Having just returned from a vacation in China for the Beijing Olympics, I’d be remiss if I didn’t spend a moment with a quick impression from business life there. I’ve been to Hong Kong before, but this was my first trip to the mainland. And since my work as a startup guy and now VC has been focused mainly in the US, I’ve been a casual observer at best on China’s continued startup boom.
I’m not a brand marketer by training, but am constantly fascinated by the underlying causes of the rise and fall of brands. I’ve blogged on the topic before, which ironically is the most visited post on my site and for whatever reason Google saw fit to make the top result for “brand vs. product” searches. What struck me, as a leisure visitor, wasn’t the creation and growth of all the exciting new companies that are being built but rather the revival of American consumer brands that often have eroding value back home.
While the US market is a giant money pit for GM, sales in China are growing rapidly thanks to brands like Buick. Yes, that Buick… the one that few Americans under the age of 55 would ever choose to associate themselves with and is in terminal decline in the US is a luxury icon in China, alongside German brands like Audi.
Holiday Inn is thriving in China, with everything from luxury towers in Shanghai, Shenzen, and Beijing to more pedestrian hotels in the interior cities. Here in the US the brand (part of the Intercontinental Group) has been a laggard and has largely been relegated to the budget segment with the Holiday Inn Express flag.
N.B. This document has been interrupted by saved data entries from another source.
# Machine-learning estimates for real and hypothetical materials (not first-principles results)

ML-r2SCAN+D3 run on amorphous Ga19As6Te75 (remark: a learned potential made the glass) finished: form. energy = -0.1 eV/atom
Crystal	Space group	Theory	Largest atomic moment [μB]
InNi6Y12	Im-3	ML-DFT-r2SCAN	0.069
Estimates from a network trained on simulations for materials that may not exist (not simulated directly)

With ML-DFT-r2SCAN, we obtain for Al<sub>3</sub>CuP<sub>2</sub>Se<sub>2</sub> in P-4m2 a T<sub>Debye</sub> of 402 K.

Calculations on HfPtRhZn in I-4m2 with ML-DFT-r2SCAN yield a T<sub>Debye</sub> of 313 K.

Calculations on C<sub>10</sub>H<sub>24</sub>CdCl<sub>2</sub>N<sub>4</sub>S<sub>2</sub> in P-1 with ML-r2SCAN+rVV10 yield a T<sub>Debye</sub> of 285 K.

Calculations on PtRhZr<sub>4</sub> in I422 with ML-DFT-r2SCAN yield a T<sub>Debye</sub> of 195 K.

formula & symmetry & system & theory & remark & result \\
\hline
Ba3Sc2O5Se & P4/mmm & Ba migration by the vacancy mechanism, charge: 3, path: the easiest & ML-HSE06 on a learned potential's paths & - & migration energy ΔE$_m$ 2.00 eV \\
Mn3Pt & I4/mmm & - & ML-r²SCAN & without LO-TO splitting & highest Γ-point phonon frequency 250 1/cm \\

Estimates from a network trained on simulations for possibly hypothetical materials:

We ran ML-r²SCAN on Hf3Co2Ir in Cmmm and found that its lowest plasmon is 16 eV. When La₃Cr₄Co₄B₄N₉ in C2, No. 5 is calculated with ML-r²SCAN, the lowest plasmon is 14 eV. When Ca₂Pt₆GeB in R3̄m, No. 166 is calculated with ML-r²SCAN, the lowest plasmon is 13 eV. We ran ML-r²SCAN on Sr₂AgGa₄Al₃ in P4̄m2, No. 115 and found that its lowest plasmon is 13 eV. When Sr5LaSi14AgPd25 in I-42m is calculated with ML-r²SCAN, the lowest plasmon is 14 eV. When CaRhCuHg in R3m is calculated with ML-r²SCAN, the lowest plasmon is 9 eV. We ran ML-r²SCAN on FeBeZn in P6̄m2, No. 187 and found that its lowest plasmon is 17 eV. We ran ML-r²SCAN on Co₃Pd₂Te₂ in R3̄m, No. 166 and found that its lowest plasmon is 17 eV.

amorphous Sb91Y9 oxynitride with 40% N was studied in ML-HSE06 (remark: a learned potential made the glass), where its estimated gap with tail states equals 2.54 eV. Within ML-HSE06, glassy Ge₀.₁₂Si₀.₁₄Te₀.₅₄S₀.₂ (remark: a learned potential made the glass) is found to have an estimated gap without tail states of 1.64 eV. glassy silicon aluminum yttrium oxynitride (Al/(Si+Al+Y) = 0.16, Y/(Si+Al+Y) = 0.09, N/(N+O) = 0.06) was studied in ML-r2SCAN (remark: a learned potential made the glass), where its estimated gap with tail states equals 4.22 eV. Within ML-r2SCAN, amorphous Al39Y38Ti23 oxide (remark: a learned potential made the glass) is found to have an estimated gap with tail states of 3.46 eV. amorphous Si74Al15Sr11 oxide was studied in ML-r2SCAN (remark: a learned potential made the glass), where its estimated gap with tail states equals 4.57 eV. Within ML-r2SCAN+D3, glassy As₀.₂₇Te₀.₃₅Se₀.₃₈ (remark: a learned potential made the glass) is found to have an estimated gap without tail states of 1.22 eV. glassy Si₀.₄₆Al₀.₃₆Sr₀.₁Ti₀.₀₈O₁.₇₂ was studied in ML-r2SCAN (remark: a learned potential made the glass), where its estimated gap with tail states equals 3.38 eV. Within ML-HSE06, glassy Al₀.₅Si₀.₃Sc₀.₂O₁.₆₅ (remark: a learned potential made the glass) is found to have an estimated gap with tail states of 5.54 eV.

Estimates from a network trained on simulations for known or invented materials.

| Compound | Space group | Case | Functional | Remark | Result |
|---|---|---|---|---|---|
| NiSi64 | R-3m | As on Si's site | an ML model of the study of a defect (r²SCAN, against HSE06's band edges) | further charges may be stable | defect formation energy (DFE) with EF at the center of the band gap, under defect-favoring growth conditions 0.45 eV |
| BaV(PO4)2 | P-1 | (101) surface, from the bulk band edges | ML-DFT-HSE06 | - | ionization potential 8.00 eV |
| KMn(O2)2 | P-1 | - | ML-PBE0 | - | static dielectric constant κ 5.36 |
| Ag2InGaSe4 | I-4 | neutral Se vacancy, Se-rich | ML-r²SCAN+rVV10 | - | E_f 2.22 eV |
| cubic Y₆LuSbSe₇ | F4̄3m | vacancy-mediated Se self-diffusion, path: the easiest | ML-r²SCAN on a learned potential's paths | - | diffusion barrier 2.27 eV |
| monoclinic C₆H₈Au₅N₃O₁₁S₂ | C2/m | - | ML-r²SCAN+rVV10 | - | electron effective mass m* 1.20 m_0 |
| orthorhombic YSc₃S(103) | Pnma | - | ML-r²SCAN+rVV10 | - | γ_surf 1.33 J m-2 |
| triclinic C₈H₁₀ClNO₃ | P1̄ | - | ML-DD-r²SCANH | - | estimated E_gap 5.52 eV |
| tetragonal AlRhLuSi₂(101) | P4/nmm | - | ML-DFT-r2SCAN | - | work function Φ 3.66 eV |
| Rb2Zr(BO3)2 | C2 | - | ML-DFT-r2SCAN | - | effective mass of holes 2.81 m_0 |
| cubic Ru₃BaP₃ | Pm3̄n | - | ML-DFT-r2SCAN | - | estimated E_gap 0.00 eV |
| In₀.₅Al₀.₅As₀.₅₆₂₅Sb₀.₄₃₇₅/In₀.₅₆₂₅Al₀.₄₃₇₅P heterojunction, pseudomorphic on In₀.₈₇₅Al₀.₁₂₅As(110) | - | - | ML-HSE06 + spin-orbit coupling | this method failed a lab check | band offset VBM(first layer) − VBM(second layer) 0.57 eV |
| interface between Ir(001) and MgWO₄(010) | - | - | ML-r²SCAN+rVV10 | this method failed a lab check | work of separation W_sep 0.91 J m-2 |
| cubic Mg₅Ru₂₄ | I4̄3m | - | ML-DFT-r2SCAN | - | shear modulus of elasticity 99 GPa |
| Hf3ZrRh2 | P4/mmm | - | ML-DFT-r2SCAN | - | estimated E_gap 0.00 eV |
| Ca36C11Se18F | C2 | - | ML-HSEsol | - | estimated E_gap 0.36 eV |
| Li4Zn(PO4)2 | P21/c | - | ML-DFT-r2SCAN | - | bulk modulus 65 GPa |
| La2Sc2SnGeO | C2/m | - | ML-DFT-r2SCAN | - | heat of formation -1.61 eV per atom |
| Sr2HgO2I2 | C2/m | - | ML-r²SCAN+rVV10 | - | heat of formation -2.04 eV per atom |
| interface between Al(001) and Nb₂O₅(111) | - | - | ML-r²SCAN+rVV10 | this method failed a lab check | work of separation W_sep 1.13 J m-2 |
| orthorhombic Hf₂Zn₄Si₃Sn₂N₁₂(110) | Pna2₁ | from the bulk band edges | ML-DFT-r2SCAN | - | ionization potential 5.63 eV |
| orthorhombic Sr₃P₂O₈ | Cmce | temperature: 300 | ML-DFT-r2SCAN | - | isotropic average of the lattice thermal conductivity tensor at 300 K without isotopic disorder (phonon Boltzmann equation, r2SCAN meta-GGA) 1.80 W/m·K |
| tetragonal Pb₉GeO₁₁ | P4 | - | ML-r²SCAN+rVV10 | - | effective mass of holes 2.26 m_0 |
| triclinic C₁₅H₁₀Cu₄O₂ | P1̄ | - | ML-r²SCAN+rVV10 | - | estimated E_gap 1.44 eV |
| NbB on 6H-SiC(000-1) | - | - | ML-DFT-r2SCAN | - | specific interfacial energy 2.79 J m-2 |
| orthorhombic Bi₃KO₄Cl₂ | Amm2 | - | ML-DFT-r2SCAN | - | electron effective mass m* 0.52 m_0 |
| monoclinic Rb₂B₁₂H₁₂ | C2/c | - | ML-DFT-HSE06 | - | estimated E_gap 6.74 eV |
| amorphous iron-hafnium-gallium (73 at.% Fe, 15 at.% Hf and 12 at.% Ga) | - | - | ML-DFT-r2SCAN | a learned potential made the glass; the modulus is about 15% above a fully relaxed glass's | elastic modulus (E) 127 GPa |
| triclinic RuNaRb₂F₆(010) | P1̄ | from the bulk band edges | ML-DFT-HSE06 | - | ionization potential 5.47 eV |
| hexagonal InZnY₃F₁₂ | P6₃/mmc | - | ML-DFT-r2SCAN | - | shear modulus of elasticity 29.1 GPa |
| cubic Li₂Se(110) deposited on tetragonal Cu₂ZnSnSe₄(100) | - | - | ML-r²SCAN+rVV10 with HSE06 band edges | - | band offset VBM(film) − VBM(substrate) -0.75 eV |
| orthorhombic Co₂Ca₂GeC | Immm | - | ML-DFT-r2SCAN | - | estimated E_gap 0.00 eV |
crystal; method; remark; work of separation [J/m²]
Ca(111)/Mo-terminated Mo3Si(001) (A15 type); ML-r²SCAN+rVV10; this method failed a lab check; 2.27
Zn(0001) on W2C(101) (ζ-Fe2N structure); ML-r²SCAN+rVV10; this method failed a lab check; 2.65
Li(110)/ZrO2-terminated BaZrO3(001) (cubic perovskite type); ML-r²SCAN+rVV10; this method failed a lab check; 1.16
Tl(0001) on LiF(110) (rock salt structure); ML-r²SCAN+rVV10; this method failed a lab check; 0.33
Zn(0001)/V2C(110) (ζ-Fe2N type); ML-r²SCAN+rVV10; this method failed a lab check; 3.11
Ni(001)/Sc-terminated ScB2(0001) (aluminium diboride type); ML-r²SCAN+rVV10; this method failed a lab check; 4.59
Cr(110) on NbO(110) (niobium monoxide structure); ML-r²SCAN+rVV10; this method failed a lab check; 3.38
Y(0001) on Ta-ended Ta2N(10−11) (ε-Fe2N structure); ML-r²SCAN+rVV10; this method failed a lab check; 3.53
Output of a DFT surrogate for possibly hypothetical materials (not first-principles results).

ML-r2SCAN+rVV10 gives triclinic AlAsO₂ (P1̄) a predicted E_g of 0.00 eV.

ML-r2SCAN predicts that triclinic OsCaO₅ (P1) has a predicted E_g of 1.42 eV.

ML-r2SCAN predicts that orthorhombic Ga₃RhSc₂ (Pmm2) has a predicted E_g of 0.00 eV.

ML-r2SCAN gives triclinic Cs₂TiSnMo₂O₁₆As₂ (P1̄) a predicted E_g of 3.27 eV.

ML-r2SCAN predicts that cubic MgZn₄Ti (F4̄3m) has a predicted E_g of 0.00 eV.

ML-r2SCAN gives Mn5Pd2 (Immm) a predicted E_g of 0.00 eV.

ML-r2SCAN gives rhombohedral PdZn₃Mg₃O₈ (R3̄m) a predicted E_g of 2.03 eV.

ML-r2SCAN gives trigonal potassium indium tungstate (KInW₂O₈) (P3̄m1) a predicted E_g of 5.22 eV.

ML-r2SCAN predicts that triclinic Ru₂SnGa₄O₁₂ (P1̄) has a predicted E_g of 0.41 eV.

ML-r2SCAN gives orthorhombic PdSn₂La₄Na₂Ba₆ (Pmm2) a predicted E_g of 0.00 eV.

ML-r2SCAN predicts that hexagonal CrTmGe (P6̄) (remark: 4f levels left out) has a predicted E_g of 0.00 eV.

ML-r2SCAN gives monoclinic Ni₆Ge₂SeS (C2/m) a predicted E_g of 0.00 eV.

Predictions of a model fitted to DFT (not calculations).

ML-r2SCAN and r2SCAN+rVV10 run on B₆H₈C₇IN₇ (P1) finished: static dielectric constant κ = 4.4
ML-r2SCAN+U and HSE06 run on Nb₂TiNaO₆ (P1̄) finished: static dielectric constant κ = 17
ML-r²SCAN run on Y₂GaO₇Si (P1̄) finished: static dielectric constant κ = 12
ML-r2SCAN+U, with HSE06's ε∞ run on Na₄H₂O (Pbam) finished: static dielectric constant κ = 7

Compound	Space group	Method	Remark	Highest optical phonon frequency at Γ [cm^-1]
monoclinic YSiF7	P2_1	ML-r²SCAN	without LO-TO splitting	782
tetragonal silver mercury aluminum sulfide (AgHg2AlS4)	I-42m	ML-r²SCAN	without LO-TO splitting	421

Of course it’s not just the domestic Chinese market. Electronics brands like IBM’s Thinkpad (not really a dying brand, but now owned by Lenovo formerly Legend Computer) and the old Westinghouse brand (now owned by Chi Mei – Taiwanese company with manufacturing both there and mainland China) have been acquired by Chinese companies and then strengthened in the US and other overseas markets. And many strong multinational brands that are based here in the US (Coca-Cola, Starbucks, Nike) are doing very well in China too. But it was interesting to observe the successful repurposing of brands in new geographic markets.